Rosi Khan is a remote village some two hours by road north of Kandahar city, a rural region that is difficult for humanitarian officials and journalists to reach quickly.
Civilian deaths have long caused friction between Karzai’s government and the US and Nato. But following the US operation in western Afghanistan in August, relations between Afghanistan and the United States were seriously damaged. Karzai called for a review of operations by US forces in Afghan villages.
An Afghan government commission found the August 22 attack on the village of Aziziabad killed some 90 Afghan civilians – a finding backed by a preliminary UN report. The US military at first said only 30 militants were killed and no civilians. But days later the military said up to seven civilians had died.

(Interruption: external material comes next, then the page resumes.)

DFT results

We ran r2SCAN with HSE06 band edges on S replacing O in K3SeO4F [I4/mcm] (remark: further charges may be stable) and found that its 0–0 transition energy for electron capture starting from charge state +1 is 5.00 eV, its relaxation energy E_rel (electron capture, initial charge +1) is 1.61 eV, its average vibrational quantum for electron capture by a centre of charge +1 is 52 meV, its S (Huang–Rhys, lower bound) for e⁻ capture at q = +1 is 31.1, its configuration-coordinate crossing-point barrier for electron capture by the +1 charge state is 1.79 eV and its emission peak energy for radiative electron capture in charge state +1 is 3.39 eV.
We ran r2SCAN with HSE06 band edges on F on O's site in ferroelectric LiNbO3 [R3c] (remark: further charges may be stable) and found that its E_ZPL (hole capture, initial charge 0) is 4.29 eV, its reorganisation energy λ for hole capture by a centre of charge 0 is 0.79 eV, its mean energy of the phonons coupled to hole capture by a centre of charge 0 is 88 meV, its lower bound on the Huang–Rhys factor S for hole capture in charge state 0 is 8.9, its classical activation barrier to radiationless hole capture at a centre of charge 0 is 3.90 eV and its peak emission energy Eem for hole capture at charge 0 (if radiative) is 3.51 eV.
When Zr on La's site in Ba4La3F17 [P1] (site 1a at 0.2 0.89 0.35) is calculated with r2SCAN with HSE06 band edges, the E_ZPL (hole capture, initial charge 0) is 6.38 eV, the reorganisation energy λ for hole capture by a centre of charge 0 is 1.69 eV, the mean energy of the phonons coupled to hole capture by a centre of charge 0 is 50 meV, the lower bound on the Huang–Rhys factor S for hole capture in charge state 0 is 33.7, the classical activation barrier to radiationless hole capture at a centre of charge 0 is 3.26 eV and the peak emission energy Eem for hole capture at charge 0 (if radiative) is 4.69 eV.
We ran r2SCAN+rVV10 with HSE06 band edges on a S self-interstitial in Hg3Rb2S4 [Ibam] and found that its 0–0 transition energy for electron capture starting from charge state +2 is 1.75 eV and its relaxation energy E_rel (electron capture, initial charge +2) is 1.21 eV.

However, after video of Aziziabad emerged days later showing what appeared to be dozens of bodies, the US appointed a US-based one-star general to investigate. His report found the US operation killed 33 civilians. The report said US troops were justified in firing on the village because militants had first fired on them and wounded a US soldier.
President Karzai, speaking on the grounds of the presidential palace in Kabul, said “race, colour and ethnicity” will disappear as a factor in politics around the world because of Obama’s election.
He used the occasion to press the US government to “take the fight (to) where the training centres and the resources of the terrorists are,” a reference to Pakistan’s lawless tribal areas.
Obama has said that if he is elected, he could launch unilateral attacks on high-value terrorist targets in Pakistan as they become exposed and “if Pakistan cannot or will not act” against them.